HOME > Japan’s Local Treasures > Nafune Village Gojinjo Taiko


Local culture performance with intense drumming and ferocious dances

Ishikawa Prefecture



Gojinjo taiko drumming is a ritualistic drum performance native to the village of Nafune in the city of Wajima on the Noto Peninsula. It dates back to 1576, when it is reputed to have saved the village from an attack by the well-known warlord, Kenshin Uesugi, who was attempting to invade the eastern part of the peninsula and take Nanao Castle. In a courageous effort to defend their native land, the villagers beat the drums under cover of darkness, wearing masks made of tree bark and with seaweed on their heads to give the appearance of tangled long hair. The Uesugi camp was thrown into confusion at the ferocious sound of the drums and their unearthly appearance.

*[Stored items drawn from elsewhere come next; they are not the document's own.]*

vdW-DF2 predicts that Al6Ni6Pt2RuCo (space group Imm2) (remark: doubtful: it includes the strain energy of another functional's geometry) has a ΔHf of -0.45 eV atom⁻¹.
PET-MAD-S 1.6 (machine-learned potential) predicts that CdSr2Sb2 (space group Cmc21) has a ΔHf of -1.04 eV atom⁻¹.
r²SCAN+D3(BJ) predicts that a 2D sheet of SnTaS4 (space group P21/m) (1 layer) has a ΔHf of -0.83 eV atom⁻¹.
AM05 gives Ag3Pt2Sc2Hf (space group Amm2) (remark: doubtful: it includes the strain energy of another functional's geometry) a ΔHf of -0.63 eV atom⁻¹.
hybrid DFT (HSE06) predicts that ZnNi3Ta2 (space group P63/mmc) (remark: doubtful: it includes the strain energy of another functional's geometry) has a ΔHf of -0.09 eV atom⁻¹.
r²SCAN+rVV10 predicts that Pt4PdMn (space group C2/m) (remark: not the ground state) has a ΔHf of -0.30 eV atom⁻¹.
DFT (r2SCAN) gives NbTaGe4 (space group C2/m) a ΔHf of -0.20 eV atom⁻¹.
SevenNet-0 (machine-learned potential) gives Ta3V2Mo3 (space group Immm) a ΔHf of -0.16 eV atom⁻¹.
optB88-vdW predicts that Ca3Sn (space group P63/mmc) (remark: doubtful: it includes the strain energy of another functional's geometry) has a ΔHf of -0.48 eV atom⁻¹.
GAM gives TaTi4N4 (space group I4/m) (remark: doubtful: it includes the strain energy of another functional's geometry) a ΔHf of -0.89 eV atom⁻¹.
DFT (PBEsol) predicts that Hg3MgSeTe3 (space group R3m) has a ΔHf of -0.32 eV atom⁻¹.
DFT (PBEsol) predicts that Cu4Hg2PbGeS6Se2 (space group Cm) has a ΔHf of -0.25 eV atom⁻¹.
BEEF-vdW predicts that SrGeOSe2 (space group P212121) (remark: doubtful: it includes the strain energy of another functional's geometry) has a ΔHf of -1.48 eV atom⁻¹.
SCAN+rVV10 predicts that GeSiO4 (space group Pmmm) (remark: doubtful: it includes the strain energy of another functional's geometry) has a ΔHf of -2.43 eV atom⁻¹.
LAK gives Hg4Cd2Mg2Te3Se5 (space group I4mm) (remark: doubtful: it includes the strain energy of another functional's geometry) a ΔHf of -0.25 eV atom⁻¹.
DFT (r2SCAN) gives Cu2Ni3Ru2 (space group R-3m) a ΔHf of 0.15 eV atom⁻¹.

DFT results

Task: estimate the PBE0-1/3+SOC result for Pt4Ti2HfSb4 in I-42m, #121.
Answer: calculated band gap 2.42 eV

Q: What does DD-r2SCANH give for O in Cmcm, #63 (at a pressure of 1.5 GPa)?
A: The calculated band gap is 2.10 eV.

Q: What does PBEsol+DMFT give for RuSrBa2S6 in R-3, #148 (remark: not the ground state)?
A: The calculated band gap is 0.00 eV.

Task: estimate the TASK result for rocksalt GaN.
Answer: calculated band gap 1.82 eV
As measured, GaN (hexagonal, P63mc) has a band gap of 3.44 eV (298 K).

Task: estimate the hybrid DFT (HSE06) result for SnGeSSe in R3m, #160 (at a pressure of 1 GPa).
Answer: calculated band gap 0.44 eV

Task: estimate the DSH result for Ga2SeSTe in Cc, #9.
Answer: calculated band gap 3.23 eV

Q: What does hybrid DFT (HSE06) give for In2GaBP4 in Pmm2 (on the lattice of In2GaBAs4)?
A: The calculated band gap is 0.99 eV.

Task: estimate the B1WC result for SrSeO4 in I4_1/a, #88 (biaxial ε∥ = -1.5%, (001) plane).
Answer: calculated band gap 5.56 eV

Q: What does hybrid DFT (HSE06) give for SnCdCa2N in P4/mmm, #123?
A: The calculated band gap is 0.00 eV.

Task: estimate the hybrid DFT (HSE06) result for HgCdSTe in Cm, #8 (strained +3.6% in shear between [010] and [001]).
Answer: calculated band gap 0.63 eV

Task: estimate the B3PW91 result for montroydite (HgO).
Answer: calculated band gap 2.75 eV
Experiment gives it a band gap of 2.19 eV (photoconductivity).

Task: estimate the hybrid DFT (HSE06) result for Ga4Ba2Te3Se5 in Pm, #6.
Answer: calculated band gap 2.11 eV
Computed values

Q: What does PBEsol+SOC give for orthorhombic Co4AlInGaGe (space group Pmm2) (remark: doubtful: it includes the strain energy of another functional's geometry)?
A: The energy of mixing from Co4AlIn2Ge and Co4AlGa2Ge in the Pmmm structure is 2.983 meV/atom.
{"compound": "Co₄Ni₃Pt₃Cu₂", "space_group": "I4/mmm", "method": "PET-OMat-S (machine-learned potential)", "ΔEf [eV atom⁻¹]": -0.1}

Computed values

AlGaTe<sub>2</sub>Se (Cm, monoclinic) was studied in DFT-LDA, where its average volume per atom equals 28.0 Å³ per atom. LaFeMnSi2 (I-4m2) was studied in r2SCAN meta-GGA (remark: doubtful), where its ΔE<sub>f</sub> equals -0.54 eV atom⁻¹. InKO<sub>2</sub> (P6<sub>3</sub>/mmc, hexagonal) was studied in HSE06 hybrid DFT, where its lowest zone-centre optic mode frequency (negative when imaginary) equals 51.79 cm⁻¹. Within r2SCAN meta-GGA, ordered Na<sub>0.5</sub>Li<sub>0.5</sub>AlTe<sub>2</sub> (I-4, tetragonal) is found to have a calculated VBM–CBM gap of 2.92 eV. MgB (R-3m, rhombohedral) was studied in HSE06 hybrid DFT, where its density of states within about 0.2 eV of the Fermi energy equals 0.165 states/eV per atom and its ⟨v<sub>F</sub>⟩ equals 8.203 10⁵ m/s. Within DFT (PBEsol), Ni<sub>2</sub>KSe<sub>2</sub> (I4/mmm, tetragonal) (remark: doubtful) is found to have a phonon-limited in-plane resistivity ρ<sub>ab</sub> at 300 K of 86.06 uOhm cm, a c-axis resistivity due to electron-phonon scattering at 300 K of 213.8 uOhm cm, an EPC constant λ of 0.920 and a 300 K electron mean free path of 1.431 nm. In the lab, it shows a resistivity of 350 μΩ cm (polycrystal, 295 K). Within r²SCAN+rVV10, ordered CdSe<sub>0.5</sub>Te<sub>0.5</sub> (R3m, rhombohedral) (+1% axial strain in the [0001] direction) is found to have a calculated VBM–CBM gap of 0.55 eV. Al<sub>2</sub>BaH<sub>2</sub> (P-3m1, trigonal) was studied in HSE06 hybrid DFT, where its lowest zone-centre optic mode frequency (negative when imaginary) equals 132.4 cm⁻¹. Within r2SCAN meta-GGA, Mo<sub>5</sub>Cu (Cmmm, orthorhombic) is found to have a D<sub>calc</sub> of 9.900 g/cc, a mean nearest-neighbour (NN) spacing of 2.669 Å, a lattice parameter along the a axis of 4.475 Å, a unit-cell parameter b of 9.126 Å, a c lattice constant of 4.463 Å and an average nearest-neighbor distance at the 8-coordinate Cu site of 2.725 Å. HfGeO4 (Cmmm) (+3% biaxial strain in the (001) plane) was studied in evGW0@r²SCAN, where its calculated VBM–CBM gap equals 3.75 eV. PdInAgCu (P4mm) was studied in HSE06 hybrid DFT, where its ΔE<sub>f</sub> equals -0.17 eV atom⁻¹. Sr2AgAs (R-3m) was studied in TM, where its calculated VBM–CBM gap equals 0.31 eV.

They fled from the region with haste.
To commemorate the brave action of these weaponless villagers, taiko drumming performances imitating this historic tale are held every summer as part of the Nafune Grand Festival.
Gojinjo Taiko has been designated as an Intangible Cultural Asset by Wajima City and by Ishikawa Prefecture. There are regular, free performances of Gojinjo taiko outside the Wajima Kiriko Art Museum from spring to autumn.




How to get there

From Tokyo Station, take the Hokuriku Shinkansen to JR Kanazawa Station (about 2 hours and 30 minutes). From JR Kanazawa Station, take an express bus (about 2 hours and 30 minutes).